SIGHTINGS


 
Diana Under Fire By
British Academics
By Lyndsay Griffiths
4-20-98
 
 

LONDON, April 17 (Reuters) - Princess Diana was accused on Friday of unleashing a tide of sentimentality in uptight Britain and hurting the royal family with her obsessive personality. In the first real broadside at Diana since her death last August, a group of right-wing academics dismissed her in a new book as a self-indulgent woman whose childish outbursts and victim's mentality were a liability to both family and country. ``She was over-emotional and emotionally self-indulgent.

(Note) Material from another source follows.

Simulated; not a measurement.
{"film": "amorphous In–Ga–Zn oxide (In:Ga:Zn = 3:1:2)", "defect": "one F in place of an O", "series": "F atoms in place of O in amorphous In–Ga–Zn oxide (In:Ga:Zn = 3:1:2), from site to site", "method": "Plane-wave PAW DFT in our DFT code, at the one k-point (¼, ¼, ¼) and at the film's own fixed lattice. r²SCAN found the structures, with the middle of a smooth cutoff at 330 eV in the searches and then at 540 eV. HSE06, DD-PBE0 and HISS are single points at those structures, at 510 eV. DD-PBE0 has 1/ε∞ = 0.26 of exact exchange, by the film's calculated ε∞, and HISS is a double range-separated hybrid. An even number of electrons was relaxed without spin, and then tested for a lower magnetic state in r²SCAN, but not in the hybrids. \"HSE06, relaxed\" is no single point, but has each structure converged again in HSE06. At each charge DFT relaxed starting structures about the site. Where a first round of those gave a form of the wanted sort, with an even number of electrons, a learned potential proposed more. The lowest form of that sort was taken, which needn't be the lowest in the cell. Where hops were searched, it then settled, step by step, into any lower minimum that it reaches, with its charge kept, over less than 0.2 eV or before any hop. The film wasn't annealed about it. At +1 it's the ion F⁻ at the chosen O's site, or within 2.5 Å of it. At −1, r²SCAN searched for a form that traps two further electrons on metals, of which one lies within 4.2 Å of that site or of the ion. Its starts had the ion at or beside its site, so its parting into a neutral vacancy and a distant ion wasn't searched. Where there is none, or the level (+1/−1) lies over the conduction edge, it's a shallow donor as far as this search shows, and any such trap is at most metastable. Charge 0 wasn't searched, since all three traps of one electron that we tested gave it to the band in a larger cell. A formation energy has the Fermi level at the same method's conduction edge, counts F from ½F₂ and O from ½O₂ at rest, and has Kumagai and Oba's correction for a charge's images. A level (q/q′) is the Fermi level at which those charges' lowest forms tie. Unless they say otherwise, levels are counted from the same method's conduction edge in the perfect cell, with its atoms at rest, so a positive one is in the band. The valence edge is that cell's highest filled level, and a level under it means that the holes would rather be in the band. Two charges' forms may lie at different places, and what is calculated from both then includes the energy of that move. The edges are from a 2×2×2 mesh through Γ. Electrons that spread over more than a quarter of the atoms are the band's, and give no value. Atoms' charges and spins, lengths and harmonic wavenumbers are r²SCAN's, the last with all but the defect's own atoms held. A free energy adds the ideal gases, those atoms' modes and an O₂'s spin states, less the chosen O's three modes for each O of the film that those atoms include or replace, and no other change in the film's vibrations or edges. To see whether the glass itself had relaxed, each of r²SCAN's forms was undone and relaxed, which can miss a gain. A form one hop away wasn't, and may include one. It's the end of a hop that was recorded, and others may end lower. In, Ga and Zn count as bonded to O, F or N within 2.65, 2.35 and 2.5 Å, and to Cl within 0.35 more. Two anions are bonded within 2.1 Å, or 2.3 with Cl. A metal's count of O leaves out an added O₂. Its bond to O is broken or made if it passes that length by 0.15 Å on both sides. Coordinates are in Å from the middle of the defect's anions, or from the O that has most of a lone hole, as are a form's distances to the chosen site and to other forms. The film's change leaves out any atom that is added or taken out, with its bonds.", "film's_making": "The film is modelled by 7 cubic, periodic and stoichiometric cells of 168 atoms, with no surface and no hydrogen of their own. A learned potential cooled each from a melt, at 10 K/ps from 1,900 to 700 K, at no pressure. 1 more of this film's cells was dropped for beginning to crystallise. r²SCAN relaxed the cells to zero pressure, though a cube keeps a shear stress of about 1 GPa, and aged them: it put a vacancy (neutral, and +2) or a proton at each O, or a hydride beside each metal atom, relaxed, undid that and relaxed again, and kept any form that was over 0.04 eV lower with no O–O or metal–metal bond. A wider search can still find lower ones. A sputtered or ALD film isn't made so, and its structure may differ.", "known_errors": "At 30 sites of ten such defects in three compositions, r²SCAN's search was repeated with up to twice the starts and other random shakes. Of their 55 forms, 51 kept their energy within 0.05 eV. The other four differed by 0.3 to 0.5 eV (20 to 35% of r²SCAN's mean gap), two each way, so a search can miss a lower form. The two that fell were among the five traps beside F or Cl, so the level (+1/−1) may well be too high, there by 0.15 eV. A neutral vacancy at the site, with the ion at the best place that was found for an added one, is often lower than the form at −1. Built and relaxed at ten sites each, and where it kept its electrons, it was up to 0.15 eV lower for F, but 1.0 to 1.7 at five of Cl's, which would lower the level by 35 to 60% of that gap. In cells four times as large, relaxed again in r²SCAN at the lower cutoff and with no new search, 55 formation energies moved by 0.13 eV, and 39 levels by 0.12 (root mean squares; both about 9% of that gap). Those of charged added O, of two holes and of two trapped electrons moved by up to 0.5. Those figures leave out five more traps of two electrons, which were tried later as they seemed frail. Of all ten, two of the four whose filled level lay within 0.55 eV of r²SCAN's conduction edge gave their electrons to the band there, and none of the six deeper ones did. At the same structures, 16 r²SCAN levels differed in VASP by 0.04 eV, and 47 formation energies by 0.08 (root mean squares; 3 and 6% of that gap). From each method's conduction edge, 27 two-electron levels of added O, and of N, F or Cl in an O's place, lay on average 0.60 eV higher in r²SCAN than in the RPA with G₀W₀'s edge, and 0.42 higher in HSE06 (20 and 14% of G₀W₀'s gap). DD-PBE0's and HISS's differed from the RPA's by 2 and 4% of it (root mean squares).", "lab_check": "No energy or level of this defect in an amorphous film was compared with a measurement, so those and their trends with composition are unchecked. In crystals, the enthalpies of making ZnF₂ and GaF₃ from their metals' oxides and F₂, with O₂ given off, were compared with measured ones, at 298 K and with r²SCAN's harmonic modes. HSE06's were 2.5% off (0.05 eV for each F; a root mean square), within our bar of 0.2 eV, r²SCAN's and DD-PBE0's 3%, and HISS's 6%. In crystalline In₂O₃ and ZnO, r²SCAN's search found no form that traps further electrons. That agrees with measured films of In₂O₃ and (Mg,Zn)O, in which F is a shallow donor, though most of their F gives no carrier. HSE06's gap of amorphous InGaZnO₄ is 21% under measured ones, and DD-PBE0's and HISS's are 8 to 9% over.", "cell": {"atoms": "In36 Ga12 Zn24 O96", "side_Å": 13.01, "film's_density_g/cm³": 6.19}, "site": "cell 5, site 86 (In4), an O that was chosen at random, apart from its cell's others", "that_O_in_the_perfect_film": {"its_metals_(and_how_many_O_each_has)": "In at 2.08 Å (5 O), In at 2.16 Å (5 O), In at 2.20 Å (6 O), In at 2.28 Å (6 O)", "Bader_charge_e": -1.29, "electron's_potential_energy_over_the_mean_at_O_eV": -0.43, "atoms_within_3.5_Å_of_it_xyz": "O 0.00 0.00 0.00; In 0.86 -0.29 -1.87; In -0.17 -1.26 1.74; In -1.74 1.33 0.19; In 1.78 1.25 0.67; O -0.01 2.47 1.19; O -1.72 0.29 2.18; O 1.50 0.04 2.41; O 1.86 1.62 -1.44; O -0.94 -2.84 0.61; O 0.08 -2.17 -2.34; O -1.96 1.77 -1.86; O 1.76 -2.81 -0.09; Ga 0.08 -3.27 -0.88"}, "cell's_gap_eV": {"r²SCAN": 1.22, "HSE06": 2.31, "DD-PBE0": 3.1, "HISS": 3.22, "HSE06, relaxed": 2.38}, "calculated_static_permittivity_in_the_correction": 13.9, "charges": [{"charge": "+1", "starting_structures": "26", "it_is": "a fluoride ion", "its_anions": [{"atom": "F", "its_metals_(and_how_many_O_each_has)": "In at 2.16 Å (4 O), In at 2.32 Å (4 O), In at 2.36 Å (5 O), In at 2.47 Å (5 O)", "Bader_charge_e": -0.81}], "from_the_chosen_site_Å": 0.11, "film's_change": {"furthest_move": "O by 0.42 Å", "bonds_broken": "1 Zn–O"}, "atoms_within_3.5_Å_xyz": "F 0.00 0.00 0.00; In 1.02 -0.18 -1.90; In -0.12 -1.27 1.93; In -1.81 1.49 0.30; In 1.90 1.37 0.80; O -1.63 0.31 2.17; O 0.01 2.46 1.21; O 1.90 1.67 -1.30; O 1.53 0.04 2.40; O -0.89 -2.72 0.69; O 0.13 -2.00 -2.22; O -1.88 1.82 -1.75; O 1.81 -2.70 0.01; Ga 0.14 -3.17 -0.80", "its_own_atoms'_wavenumbers_cm⁻¹": [386, 260, 195], "formation_energy_eV": {"r²SCAN": -0.81, "HSE06": -0.55, "DD-PBE0": -0.22, "HISS": -0.18, "HSE06, relaxed": -0.54}, "of_which_the_images'_correction_in_r²SCAN_eV": 0.12, "to_add_for_a_free_energy_eV": {"against": "1 bar of F₂ and 0.2 bar of O₂", "100 °C": -0.07, "250 °C": -0.1, "400 °C": -0.13}}, {"charge": "−1", "starting_structures": "41, of which 29 shared their charge with a band, or had no bond to hold it", "it_is": "a fluoride ion, with two electrons trapped near it", "its_anions": [{"atom": "F", "its_metals_(and_how_many_O_each_has)": "In at 2.16 Å (4 O), In at 2.26 Å (4 O), In at 2.39 Å (5 O)", "Bader_charge_e": -0.81}], "trapped_electrons": {"of_the_highest_filled_level": "In with 5 O has 18% (and gains 0.58 e), In with 4 O has 16% (and gains 0.45 e)", "closest_of_those_metals": "In–In at 2.90 Å, against 3.69 in the perfect film"}, "from_the_chosen_site_Å": 1.56, "film's_change": {"furthest_move": "O by 0.88 Å", "move_over_0.5_Å": "1 O and 1 In", "bonds_made": "1 In–O and 1 Zn–O"}, "atoms_within_3.5_Å_xyz": "F 0.00 0.00 0.00; In -1.39 -0.29 1.62; In -0.91 0.90 -1.86; In 0.76 2.22 0.46; O 0.24 1.18 2.27; O 2.52 0.97 -0.20; O -2.06 -1.84 0.37; O 0.68 -2.65 -0.54; Ga -1.09 -2.35 -1.15; O 1.41 -0.11 -2.52; O -1.26 -1.09 -2.46; In 2.56 -1.18 -1.19; O 0.54 2.61 -1.62; Zn 1.40 -2.57 1.25; Zn 2.20 1.62 -2.11", "its_own_atoms'_wavenumbers_cm⁻¹": [348, 280, 228], "trapped_electrons'_Kohn–Sham_level_from_the_conduction_edge_eV": {"r²SCAN": -0.22, "HSE06": -0.77, "DD-PBE0": -1.49, "HISS": -1.27, "HSE06, relaxed": -1.01}, "formation_energy_eV": {"r²SCAN": 0.86, "HSE06": 0.68, "DD-PBE0": 0.35, "HISS": 0.46, "HSE06, relaxed": 0.62}, "of_which_the_images'_correction_in_r²SCAN_eV": 0.09, "to_add_for_a_free_energy_eV": {"against": "1 bar of F₂ and 0.2 bar of O₂", "100 °C": -0.06, "250 °C": -0.09, "400 °C": -0.12}}], "between_the_charges'_forms_in_r²SCAN_Å": {"+1 and −1": 1.6}, "levels_from_the_conduction_edge_eV": {"(+1/−1)": {"r²SCAN": 0.83, "HSE06": 0.61, "DD-PBE0": 0.28, "HISS": 0.32, "HSE06, relaxed": 0.58}}, "stablest_of_these_charges_at_the_conduction_edge,_before_any_hop": {"r²SCAN": "+1", "HSE06": "+1", "DD-PBE0": "+1", "HISS": "+1", "HSE06, relaxed": "+1"}, "those_methods_agree_on_it": true, "formation_energy_of_this_site's_bare_vacancy,_before_any_settling_elsewhere,_by_charge_eV": {"+2": {"r²SCAN": 3.83, "HSE06": 4.09, "DD-PBE0": 4.81, "HISS": 5.27, "HSE06, relaxed": 4.11}, "0": {"r²SCAN": 3.66, "HSE06": 3.41, "DD-PBE0": 3.45, "HISS": 3.87, "HSE06, relaxed": 3.4}}, "energy_of_filling_it_from_½F₂,_with_electrons_at_the_conduction_edge_eV": {"from charge 0 to +1": {"r²SCAN": -4.47, "HSE06": -3.97, "DD-PBE0": -3.67, "HISS": -4.05, "HSE06, relaxed": -3.94}, "from charge +2 to +1": {"r²SCAN": -4.64, "HSE06": -4.65, "DD-PBE0": -5.03, "HISS": -5.45, "HSE06, relaxed": -4.65}}, "notes": ["At charge −1, in r²SCAN, the highest filled level lies over the conduction edge or within 0.3 eV of it, so in a larger cell the band may take its electrons.", "In r²SCAN, HSE06, DD-PBE0, HISS and relaxed HSE06 it's a shallow donor here, unless the ion can leave its site behind, and this form at −1 is at most metastable."], "note_on_the_runs": "A run of rough relaxations has up to four, with the time of all and the steps of the longest.", "run_times": ["rough r²SCAN relaxations of a search, in our DFT code, 22 runs (168 atoms): 88 to 1,551 s each on 4 vCPUs (AMD EPYC, Intel Xeon).", "relaxations with a learned potential, and not DFT (168 atoms): 7 s on one shared H100.", "r²SCAN relaxation and single point, in our DFT code, 3 runs (168 atoms): 173 to 641 s each on 8 vCPUs (AMD EPYC, Intel Xeon).", "single points in HSE06, DD-PBE0, HISS, with the search for lower states, in our DFT code, 2 runs (168 atoms): 40 to 41 s each on one H100.", "HSE06 relaxation and single point, in our DFT code, 2 runs (168 atoms): 24 to 30 s each on one H100.", "r²SCAN force constants by finite differences, in our DFT code, 3 runs (168 atoms): 196 to 596 s each on 8 vCPUs (AMD EPYC, Intel Xeon).", "the molecule F₂ in each method, with its modes, in our DFT code (2 atoms): 148 s on 8 vCPUs (AMD EPYC).", "the molecule O₂ in each method, in our DFT code (2 atoms): 46 s on one H200.", "rough r²SCAN relaxations of a search, in our DFT code (168 atoms): 72 s on 8 vCPUs (AMD EPYC).", "single points in HSE06, DD-PBE0, HISS, with the search for lower states, in our DFT code (168 atoms): 47 s on one H200.", "HSE06 relaxation and single point, in our DFT code (168 atoms): 25 s on one H200.", "single points in r²SCAN, HSE06, DD-PBE0, HISS, with the search for lower states, in our DFT code (168 atoms): 123 s on one H200.", "single points in HSE06, with the search for lower states, in our DFT code (168 atoms): 37 s on one H200."]}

What else do you say of somebody who throws herself downstairs and goes on hunger strike and who parades all her deepest personal problems on television in front of the whole nation?'' the book's co-editor Peter Mullen said in one of a series of interviews.

 

The princess, whose death in a car crash unleashed a ground swell of grieving, has been canonised in public opinion and few have dared speak out against her memory. But Mullen, an Anglican clergyman, attacked Diana's sentimentality as a pernicious national influence. Modern Britain, he said, was comparable to the Roman empire in its dying days ``when it lived on the sentimental recollection of past glories.''

 

The new book, ``Faking It - The Sentimentalisation of Modern Society,'' was published on Friday by a right-wing think tank, the Social Affairs Unit. Few pillars of the establishment escaped the essayists' wrath, be it a gesture-driven Labour government, a school system bereft of education or a touchy-feely, sing-song church. It said Britain, for so long a stuffy, stiff and ceremonial country, had become a mawkish land where feeling had usurped reason and self overtaken duty. ``Today's Britain is not modern, let alone cool. It is a fake society with fake institutions,'' said the editors. ``The society's defining moment was Princess Diana's funeral, in which sentimentality -- mob grief -- was personified and canonised.'' Diana, whose sons by Prince Charles are second and third in line to the throne, personified ``the elevation of feeling over reason, self-expression over discipline, self-esteem over objective duty,'' said Professor Anthony O'Hear, author of the book's Diana diatribe.

 

``These attitudes are ones which are fundamentally hostile to notions of tradition, hierarchy, formality,'' he said. ``The monarchy depends on notions of that sort and it's in that sense she could be said to be damaging.'' Supporters were quick to defend the self-appointed ``Queen of Hearts,'' who loved to champion the underdog and has raised tens of millions for charity.

 

``It seems to me a farrago of nonsense. The Princess of Wales is one of the great figures of our time,'' said Lord St John of Fawsley, a constitutional expert and former Conservative minister. The Red Cross, whose campaign to ban landmines was a favourite of Diana's, denied she was driven by ``emotional correctness.''

 

The Centrepoint charity said its young homeless residents ``certainly didn't think her concern was fake'' when Diana paid a visit and the National Aids Trust said the princess was anything but selfish in her pioneering and personal touch with AIDS carriers.